- Task details -
Beginning with the line below that contains "Fermi level 0.687" and ending with the line that contains "Calculated properties", copy every line exactly. Copy nothing else.

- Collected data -
|---|
compound	symmetry	system	method	result	lab value
tetragonal RhCu2	I4/mmm	-	r²SCAN+rVV10	density of states within about 0.2 eV of the Fermi level 1.025 states/eV per atom; mean Fermi velocity 3.286 10⁵ m/s	-
cubic aluminium monoselenide (AlSe)	Fm-3m	in the unit cell of InSe	PBEsol	density of states within about 0.2 eV of the Fermi level 0.547 states/eV per atom; mean Fermi velocity 7.452 10⁵ m/s	-
Ta2GaC MAX phase	P63/mmc	+1.2% strain applied along the [1-100] axis	r²SCAN+SOC	density of states within about 0.2 eV of the Fermi level 0.392 states/eV per atom; energy relative to the unstrained cell 1.657 meV/atom; uniaxial stress, positive in tension 3.041 GPa	-
cubic TiPdNiGa	F-43m	-	r2SCAN	density of states within about 0.2 eV of the Fermi level 0.788 states/eV per atom; mean Fermi velocity 3.020 10⁵ m/s; Drude plasma energy (mean over directions) 3.938 eV; resistivity times mean free path, ρλ (mean over directions) 10.44 10⁻¹⁶ Ω m²	-
trigonal HfW2S2Se4	P3m1	-	r2SCAN	density of states within about 0.2 eV of the Fermi level 0.286 states/eV per atom	-
MnSi2	P4/mmm	-	HSE06	density of states within about 0.2 eV of the Fermi level 0.133 states/eV per atom; spin polarisation near the Fermi level -67.88 %; largest spin moment on one atom 1.038 μB	-
tetragonal Ca4AuZn	P4/mmm	-	HSEsol	density of states within about 0.2 eV of the Fermi level 0.691 states/eV per atom	-
trigonal ZnLaPt2Al2	P-3m1	-	PBEsol	density of states within about 0.2 eV of the Fermi level 0.499 states/eV per atom; shear modulus (Hill average) 32.71 GPa; Young's modulus (Hill average) 89.48 GPa; elastic constant C11 191.7 GPa; elastic constant C12 116.4 GPa; elastic constant C13 78.09 GPa	-
hexagonal TiReSi	P-62m	-	BEEF-vdW	density of states within about 0.2 eV of the Fermi level 0.270 states/eV per atom	-
orthorhombic HfRhNiCu	Pmmm	(001) in-plane biaxial strain of -0.8%	LDA	density of states within about 0.2 eV of the Fermi level 0.294 states/eV per atom; mean Fermi velocity 2.903 10⁵ m/s; energy relative to the unstrained cell 1.777 meV/atom; mean in-plane stress, positive in tension -2.655 GPa	-
tetragonal TaCuAl2	P4/mmm	in the unit cell of TaCuGa2	LDA+SOC	density of states within about 0.2 eV of the Fermi level 0.263 states/eV per atom; mean Fermi velocity 6.203 10⁵ m/s	-
SrNiRuGe2	I-4m2	-3% biaxial strain in the (001) plane	r²SCAN+rVV10	density of states within about 0.2 eV of the Fermi level 0.305 states/eV per atom; energy relative to the unstrained cell 18.46 meV/atom; mean in-plane stress, positive in tension -5.273 GPa	-
rhombohedral ordered NbGe0.5Sn0.5	R-3m	in the unit cell of Pb2GeSn	HSE06	density of states within about 0.2 eV of the Fermi level 0.566 states/eV per atom	-
trigonal MgYAlGe2	P3m1	-	vdW-DF3-opt1	density of states within about 0.2 eV of the Fermi level 0.165 states/eV per atom	-
hexagonal CaCuB	P-6m2	-	rVV10	density of states within about 0.2 eV of the Fermi level 0.734 states/eV per atom	-
orthorhombic NiSi2P3	Imm2	+1% strain applied along the [100] axis	AM05	density of states within about 0.2 eV of the Fermi level 0.253 states/eV per atom	-
C54 titanium disilicide	-	(010) in-plane biaxial strain of -1%	r2SCAN	density of states within about 0.2 eV of the Fermi level 0.337 states/eV per atom; Drude plasma energy (mean over directions) 5.348 eV; resistivity times mean free path, ρλ (mean over directions) 12.15 10⁻¹⁶ Ω m²; energy relative to the unstrained cell 4.030 meV/atom; mean in-plane stress, positive in tension -4.864 GPa	unstrained TiSi2 (Fddd): plasma energy 4.2 eV (Drude fit to optical constants)
trigonal Pt3Au2	P-3m1	-	LAK	density of states within about 0.2 eV of the Fermi level 0.864 states/eV per atom	-
PtPdAl2	Fm-3m	-	HSE06	density of states within about 0.2 eV of the Fermi level 0.261 states/eV per atom; mean Fermi velocity 12.24 10⁵ m/s	-
cubic CaYCuZn	F-43m	-	r²SCAN+rVV10	density of states within about 0.2 eV of the Fermi level 0.619 states/eV per atom; mean Fermi velocity 4.999 10⁵ m/s	-
CrB-type niobium monoboride	-	-	r²SCAN+D3(BJ)	density of states within about 0.2 eV of the Fermi level 0.223 states/eV per atom; mean Fermi velocity 6.285 10⁵ m/s	-
tetragonal Ir2MnAl	P4/mmm	-	HSE06	density of states within about 0.2 eV of the Fermi level 0.240 states/eV per atom; spin polarisation near the Fermi level 49.11 %; largest spin moment on one atom 4.218 μB	-
tetragonal CaPdSi	P4/nmm	-	HSE06	density of states within about 0.2 eV of the Fermi level 0.450 states/eV per atom	-
tetragonal BaIn2Ga2	I4/mmm	under 6 GPa pressure	LDA	density of states within about 0.2 eV of the Fermi level 0.203 states/eV per atom	-
Mo2O3	R-3c	-	HSE06	density of states within about 0.2 eV of the Fermi level 0.105 states/eV per atom	-
InBi	P4/nmm	-	optB88-vdW	density of states within about 0.2 eV of the Fermi level 0.295 states/eV per atom; mean Fermi velocity 5.769 10⁵ m/s	-
Cu2In	C2/c	-	HSE06	density of states within about 0.2 eV of the Fermi level 0.249 states/eV per atom	-
full-Heusler ZrRu2Sn	-	(001) in-plane biaxial strain of +1%	r2SCAN	density of states within about 0.2 eV of the Fermi level 0.082 states/eV per atom; energy relative to the unstrained cell 4.059 meV/atom; mean in-plane stress, positive in tension 3.872 GPa	-
hexagonal V4SnN2O	P-6m2	-	r2SCAN	density of states within about 0.2 eV of the Fermi level 0.796 states/eV per atom	-
HfIrCu	Cmcm	+1.6% biaxial strain in the (010) plane, other dimensions held	vdW-DF3-opt1	density of states within about 0.2 eV of the Fermi level 0.572 states/eV per atom; energy relative to the unstrained cell 9.427 meV/atom; mean in-plane stress, positive in tension 6.685 GPa	-
tetragonal La4Al2O	I4/mmm	-	r2SCAN	density of states within about 0.2 eV of the Fermi level 0.687 states/eV per atom	-
tetragonal Ta3W5	I-4m2	-	HSE06	density of states within about 0.2 eV of the Fermi level 0.440 states/eV per atom	-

Calculated properties

According to rigid-ion Morse (force field), Ba2ZrTiO6 (Amm2) (+2% biaxial strain in the (100) plane) (remark: doubtful) has a cell volume per atom of 14 A^3/atom. At the GGA-PBE level, Pb2SnTiO6 (P4/mmm) (remark: doubtful) shows an electron effective mass of 0.73 mₑ. At the LDA level, hexagonal WMoS₄ (P6̄m2) shows a lowest Γ-point phonon frequency excluding acoustic modes (imaginary reported as negative) of 32.19 cm-1. According to GFN1-xTB (tight binding), cubic Cu₄ICl₃ (P4̄3m) (-2% (111) biaxial strain) has a cell volume per atom of 22 A^3/atom. At the PET-OMat-S (machine-learned potential) level, L10 AuCu (P4/mmm) (+1% biaxial strain in the (001) plane) shows a cell volume per atom of 15 A^3/atom. In the lab, unstrained AuCu (P4/mmm) shows a volume of 14.39 Å³/atom (diffraction). At the PBE0@PBE level, trigonal BeZnO₂ (P3m1) shows a calculated band gap of 4.7 eV. At the LDA level, barium monoferrite (BaFe2S4) (I4/m) (+2% uniaxial strain along [100]) shows a highest spin magnetic moment among all atomic sites of 2.547 μ_B. According to MACE-MPA-0 (machine-learned potential), tetragonal TiTaO₄ (I4̄m2) (uniaxial strain ε = +2% along [100]) has a strain energy per atom of 0.950 meV atom⁻¹ and a stress along the uniaxial loading direction (positive for tension) of 1.774 GPa. According to LDA, rhombohedral Cd₂SSe (R3m) has an elastic stiffness coefficient c33 of 97.36 GPa, an elastic stiffness coefficient c44 of 14.54 GPa, a VRH Poisson's ratio of 0.375, a polycrystalline longitudinal sound velocity of 3.962 km s⁻¹, a polycrystalline transverse sound velocity of 1.774 km s⁻¹ and a Debye temperature from elastic wave velocities of 202.0 K. At the GFN1-xTB (tight binding) level, Ti3SnS8 (P-4m2) (at 20 GPa) (remark: doubtful: it relaxed to a cell whose proportions differ from the given one's by over 8%) shows a calculated band gap of 0.0 eV. At the LDA level, rhombohedral Ga₂Al₃Sb₅ (R3m) shows a calculated band gap of 0.6 eV. At the GGA-PBEsol level, V2HfCN2 (P3m1) shows a mass density of 9.222 g/cm3, a mean nearest-neighbor separation of 2.096 Å, a cell length a of 3.031 Å, a unit-cell edge length c of 7.254 Å and an average distance from the V site to its 6 nearest neighbors of 2.087 Å. According to MACE-MPA-0 (machine-learned potential), tetragonal SmLaSb₂Te₂ (P4mm) has an E_form of -1.2 eV per atom. At the PET-OMat-S (machine-learned potential) level, cubic CaAl₂S₄ (Fd3̄m) shows a bulk elastic modulus of 70 GPa. According to GGA-PBE, monoclinic SnSiO₄ (P2₁) (under an applied pressure of 3 GPa) has a cell length a of 5.109 Å, a unit-cell edge length b of 4.252 Å, a unit-cell edge length c of 7.689 Å, a mass density of 4.191 g/cm3, a mean nearest-neighbor separation of 1.750 Å and a minimum distance from Si to its nearest neighbors of 1.624 Å. At the PBE+D3(BJ) level, trigonal WMoS₃Te (P3m1) shows a cell length a of 3.234 Å, a unit-cell edge length c of 12.46 Å, a mass density of 7.407 g/cm3, a mean nearest-neighbor separation of 2.463 Å, a minimum distance from S to its nearest neighbors of 2.407 Å and a distance from S to its farthest first-shell neighbor of 2.420 Å. According to GGA-PBEsol, SnSi3Ge4 (P-43m) (-1.5% biaxial strain in the (111) plane) has a cell volume per atom of 22 A^3/atom. At the PET-MAD-S 1.6 (machine-learned potential) level, Ga2PSb (P3m1) (at 3 GPa) (remark: without LO-TO splitting) shows a highest-frequency Γ mode without LO–TO splitting of 363 cm-1. According to PET-OMat-S+D3(BJ) (machine-learned potential), 2H-ScCuO2 (P63/mmc) (+2.4% biaxial strain in the (10-10) plane, other dimensions held) has a lowest Γ-point phonon frequency excluding acoustic modes (imaginary reported as negative) of 54.63 cm-1. According to GGA-PBEsol, rhombohedral In₈P₇As (R3) (uniaxial strain ε = -3.6% along [0001]) has a strain energy per atom of 8.912 meV atom⁻¹ and a stress along the uniaxial loading direction (positive for tension) of -3.219 GPa. According to SevenNet-0 (machine-learned potential), monoclinic TiTa₇ (P2/m) (remark: without LO-TO splitting) has a highest-frequency Γ mode without LO–TO splitting of 151 cm-1. According to GGA-PBE, monoclinic W₆C₅ (C2/m) has a cell volume per atom of 11 A^3/atom. At the r²SCAN level, Mg3ZnO4 (Pm-3m) shows a calculated band gap of 3.0 eV. According to PBE+D3(BJ), trigonal Sn₄S₄Se₃Te (P3m1) (uniaxial strain ε = -1% along [112̄0]) has a cell volume per atom of 25 A^3/atom.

DFT results

r2SCAN gives the (11-20) CsScGeBr6 surface [P312, no. 149] (7.0 Å film) a theoretical minimum vertical band gap of 3.475 eV. PBEsol gives a (110) slab of Hf3SiN (about 10 Å thick (on the ordered crystal's own axes), with Ti for the outermost Hf) an electronic density of states near the Fermi level (within about 0.2 eV) of 0.698 states/eV per atom, a spin polarization around the Fermi energy of -3.54 % and a maximum site-projected spin moment of 0.029 μ_B. r2SCAN predicts that the (10-10) AuCoO2 surface [R-3m, no. 166] (8.3 Å film) has an average nearest-neighbor distance ⟨dNN⟩ of 1.919 angstrom, a slab thickness d between the centres of the outermost atoms of 7.606 angstrom and a shortest interatomic distance of 1.766 angstrom. r2SCAN+D3(BJ)-ATM predicts that Cl replacing I (2-fold site) in Cs2CaI4 [I4/mmm, no. 139] (1 in 20) has a substitutional energy of -0.6 eV. r2SCAN predicts that the (101) surface of IrCoGe4 [P4/mmm] (13.3 Å film) (remark: doubtful: the cells may differ in a second way, such as a distortion that only some of them made, so their differences needn't come from the stated change) has a surface energy per unit area of 0.9 J/m2. rVV10 predicts that Te replacing S (site 2 of 4) in Zr2TiSnS8 [P2/m, no. 10] (1 in 16) has a substitutional energy of 1.4 eV. PBEsol gives TaTiV3Cu [R3m] an electronic density of states near the Fermi level (within about 0.4 eV) of 1.167 states/eV per atom and a ΔE_mix vs. R-3m Ti2V3Cu and R-3m Ta2V3Cu of 4.104 meV per atom. r2SCAN+SOC predicts that a neutral Pt-on-In antisite defect (3-fold site) in BaPtIn5 [P4/mmm, no. 123] (28-atom cell, from the pure elements) has a formation enthalpy of 0.6 eV. mBEEF predicts that In substituting for Rh in Ti2Rh [I4/mmm] (5.56% In) has an electronic density of states near the Fermi level (within about 0.4 eV) of 0.579 states/eV per atom. OFR2 gives Hf replacing Zr (site 4 of 4) in Zr4VCN4 [Cm, no. 8] (1 in 12) an electronic density of states near the Fermi level (within about 0.4 eV) of 0.403 states/eV per atom. r2SCAN predicts that a neutral B interstitial in Ru2Co3Ni [Pm, no. 6] (36-atom cell, from the pure elements) has a formation enthalpy of 0.6 eV. HSE06 gives Mg6Zn2Se5STe2 [Fmm2, no. 42] a calculated density of 3.748 g/cm^3, an average nearest-neighbor distance ⟨dNN⟩ of 2.536 angstrom, a unit-cell parameter a of 8.419 angstrom, a b-axis length of 8.481 angstrom, a unit-cell edge length c of 23.80 angstrom and an average distance between Se and its 4 nearest neighbours of 2.565 angstrom. PBEsol predicts that Ba2SrCa [R3m, no. 160] (remark: without LO-TO splitting) has a top zone-centre optical mode of 116 cm⁻¹. HSE06 gives BaAg2SnSeS2Te [P1] a theoretical electronic band gap of 1.3 eV. PBEsol gives Cu3HgCo4S8 [R-3m, no. 166] a heat of formation of -0.3 eV per atom. PBEsol gives Ga replacing Zn in Ba3Mg2Zn [P4/mmm, no. 123] (1 in 4) a substitutional energy of -0.5 eV. PBEsol gives the neutral Fe vacancy (site 2 of 4) in Fe7Ni [R-3m, no. 166] (32-atom cell, Fe-rich) a formation enthalpy of 1.7 eV. HSE06 predicts that CsNaHgTe2 [C2/m, no. 12] has a theoretical widest DOS gap near the Fermi level EF of 2.439 eV and a theoretical energy of the lowest unoccupied state relative to the highest occupied state of 2.439 eV. LDA gives the (11-20) surface of CaNbB4 [P6/mmm] (7.7 Å film) an electron work function of 3.5 eV. r2SCAN+rVV10 predicts that AuSn [Pnma, no. 62] has an electronic density of states near the Fermi level (within about 0.2 eV) of 0.434 states/eV per atom. When GaSe (P63/mmc) is measured, a = 3.755, c = 15.94 Å (hexagonal). r2SCAN+D3(BJ) gives 2H beta-gallium selenide a unit-cell parameter a of 3.755 angstrom and a unit-cell edge length c of 16.12 angstrom. SOGGA predicts that Sr2MgSb2 [Cmc2_1, no. 36] has a V/N of 33 Å3/atom. PBEsol predicts that the neutral O vacancy (site 3 of 5) in PbBAsO5 [P3_1, no. 144] (24-atom cell) has a theoretical widest DOS gap near the Fermi level EF of 3.274 eV and a theoretical energy of the lowest unoccupied state relative to the highest occupied state of 3.274 eV. MACE-MPA-0 (machine-learned potential) gives Sn replacing Al in RhGa4Al [I4/mcm, no. 140] (1 in 4) a substitutional energy of 1.0 eV.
|---|
- Answer space -
tetragonal La4Al2O	I4/mmm	-	r2SCAN	density of states within about 0.2 eV of the Fermi level 0.687 states/eV per atom	-
tetragonal Ta3W5	I-4m2	-	HSE06	density of states within about 0.2 eV of the Fermi level 0.440 states/eV per atom	-

Calculated properties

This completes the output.